I’m primarily interested in US responses, and if you could give your region of the country that would be great, too. Thanks!
If you use a house cleaning service, how much do you tip? Please give your answer as a % of your cost per visit.
I’m primarily interested in US responses, and if you could give your region of the country that would be great, too. Thanks!
I had a regular housekeeper come in every 2 weeks at the old house. Around the holidays, I’d give her, as a Christmas gift/bonus, the equivalent of what I paid her per visit.
Oh, I’m in California.
I never tip. Does that make me a monster?
I don’t have a housekeeper or maid service, but if I did - and she/he had a regular gig with me - I wouldn’t tip but at Christmas I would give him/her an appropriate gift or bonus. Probably equal to one visit, or two, depending on how much the visits were.
Don’t tip mine. She’s independant and I pay her $25 an hour, so I’m not feeling an urgent need to tip.
I do give her a Christmas check of the equivelent of a weeks cleaning.
I have one, weekly, and at Chirstmas (the holiday season to be PC) I give her a tip equal to 200% of her weekly fee. I’m in NYC now but when I lived in San Jose, I did the same thing.
I clean house for someone regularly. Never had a tip, however she buys me lunch quite a bit and gives me clothes that she doesn’t want anymore (NICE stuff).
Well, the lady who comes to do our house twice a month makes more than twice as much per hour as I do, so like Dangerosa, I generally don’t tip. If the house is exceptionally dirty, or there’s been some kind of other hassle for her (like me forgetting to leave the key for her and wasting her time), we give her an extra $15 or $20. At Christmas, she gets a similar tip. We’re in North Carolina, and her fee is $65/visit, so that would be roughly 25%.
Interesting, and thanks.
I have to say I’m interpreting things a little differently in terms of how much a housecleaner “makes.” (Hijacking my own thread here I guess.) Just because I pay $25 an hour or $65 a visit doesn’t mean the person makes that much. Either she is independent and providing her own supplies, transportation, insurance and employment taxes, or a service is getting the $25/65, covering those expenses, and paying her some lower wage. Whereas if you have a corporate or government job, you are getting an hourly wage + benefits (often considered to raise the value of your compensation by 20-30% of your hourly rate).
I’d still be interested to see some more responses.
Is this a new college frat initiation thing?
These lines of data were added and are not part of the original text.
According to DFT (PBEsol), FeAsCl (space group No. 31) has a V/N of 16 Å3/atom.
According to DFT (PBEsol), CSi7 (space group No. 146) (biaxial ε_∥ = +1.6%, (0001) plane) has an out-of-plane strain normal to (0001) of -0.870 %.
At the MACE-MPA-0 (machine-learned potential) level, aluminum zirconium carbide (Al4ZrC4) (space group No. 164) shows a V/N of 12 Å3/atom.
At the DFT (PBE) level, Al4C2Si (space group No. 160) shows a V/N of 14 Å3/atom.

{"compound": "Zn2Sn2Se3Te", "space_group": "P4mm", "method": "DFT (r2SCAN)", "atomic volume [Å³/atom]": 24.8}
{"compound": "LaSc₆AlN₈", "space_group": "C2/m", "method": "PET-OMAD-S (machine-learned potential)", "polycrystalline shear modulus in the Voigt-Reuss-Hill approximation [GPa]": 110.2, "E_Hill [GPa]": 275.5, "νH": 0.251, "longitudinal wave velocity of the polycrystalline aggregate [km s⁻¹]": 8.269, "S-wave velocity of the polycrystalline material [km s⁻¹]": 4.771, "θD from the mean sound velocity [K]": 693.8}
{"compound": "BaYCu₂Ga₂", "space_group": "P3̄m1", "system": "+2.4% [11̄00] uniaxial strain", "method": "DFT (r2SCAN)", "atomic volume [Å³/atom]": 23.0}
{"compound": "BaSc₄O₇", "space_group": "Pmmn", "method": "DFT (r2SCAN)", "mass density [g cm⁻³]": 3.883, "nearest-neighbor distance averaged over all atoms [Å]": 2.065, "cell parameter a [Å]": 3.943, "cell length b [Å]": 14.64, "c [Å]": 6.361, "⟨d⟩ from the Sc site to its 4 NNs [Å]": 2.044}
{"compound": "RuCoSi", "space_group": "P4/nmm", "system": "-1.5% biaxial strain parallel to (001)", "method": "DFT (r2SCAN)", "net magnetization [Bohr magnetons per atom]": 0.56}
{"compound": "Sn₇S₂Se₂Te₃", "space_group": "C2/m", "system": "-3% [100] uniaxial strain", "method": "DFT-PBEsol", "cell parameter a [Å]": 18.19, "cell length b [Å]": 4.289, "c [Å]": 10.47, "mass density [g cm⁻³]": 6.314, "nearest-neighbor distance averaged over all atoms [Å]": 2.928, "min. Sn–1NN distance [Å]": 2.871}
{"compound": "SrBi₂O₆", "space_group": "P3̄1m", "system": "+3% [112̄0] uniaxial strain", "method": "DFT (r2SCAN)", "atomic volume [Å³/atom]": 16.2, "experiment": "unstrained SrBi2O6 (P-31m): volume = 15.77 Å³/atom (diffraction)"}
{"compound": "PbAs", "space_group": "C2/m", "method": "DFT (r2SCAN)", "density of states within about 0.4 eV of the Fermi energy [states/eV per atom]": 0.189}
{"compound": "Ti₂ZrMoS₈", "space_group": "P2/m", "system": "-0.75% [100] uniaxial strain", "method": "HSE12", "computed electronic band gap [eV]": 0.00}
{"compound": "C12H16Cl4N2O6Pt", "space_group": "P-1", "system": "at 4 GPa", "method": "HISS", "electron effective mass m* [m₀]": 1.49}
{"compound": "Sr2CaBi2", "space_group": "Cmc21", "method": "DFT-PBEsol", "ΔEf [eV atom⁻¹]": -0.91}
{"compound": "Sc₂Pd₂Pb", "space_group": "P4/mbm", "method": "HSE03", "computed electronic band gap [eV]": 0.00}
{"compound": "NaAu₃TiTe₄", "space_group": "P4̄3m", "method": "DFT (LDA)", "remark": "doubtful: it includes the strain energy of another functional's geometry", "ΔEf [eV atom⁻¹]": -0.37}
{"compound": "PuZn2", "space_group": "Fd-3m", "method": "PET-OMat-S (machine-learned potential)", "longitudinal wave velocity of the polycrystalline aggregate [km s⁻¹]": 2.908, "S-wave velocity of the polycrystalline material [km s⁻¹]": 1.565, "θD from the mean sound velocity [K]": 195.0}
{"compound": "Ru₃CoAgAl₄", "space_group": "Fmm2", "system": "+1.2% biaxial strain parallel to (001)", "method": "DFT (r2SCAN)", "remark": "doubtful: the average over energy may be far from the value at the Fermi level itself, and can even change the other way", "density of states within about 0.2 eV of the Fermi energy [states/eV per atom]": 0.355}
{"compound": "CoC₆N₆H₃", "space_group": "P3̄1m", "method": "DFT-PBEsol", "remark": "doubtful", "electron effective mass m* [m₀]": 2.39}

Well, since everybody pays their own transportation, I think we can leave that expense out of the equation, don’t you? As for the benefits my job gives…well, I’ve got two weeks of paid vacation and $150/year uniform reimbursement. That adds roughly 4.5% to my annual pre-tax income. If I had my insurance through them, they’d pay about a third of it, which would bring my benefits up to 10% of my income.
The supplies Masako uses come to maybe $5/cleaning, and that’s being really generous. That means she’s got $60 of pre-tax income per three hour visit. Twenty bucks per hour. My hourly income, with benefits and before personal income tax, would be $11/hour if I had the company insurance. Unless employment taxes are 45% of her income (I honestly don’t know, but that seems truly excessive), her pre-tax, pre-insurance income is indeed higher than mine. Probably not twice as much, but still higher. She makes a decent wage for around here, and it’s a wage that she sets herself, so no, I don’t routinely tip her any more than I tip the bank teller who deposits my paycheck or the guy who changes my oil.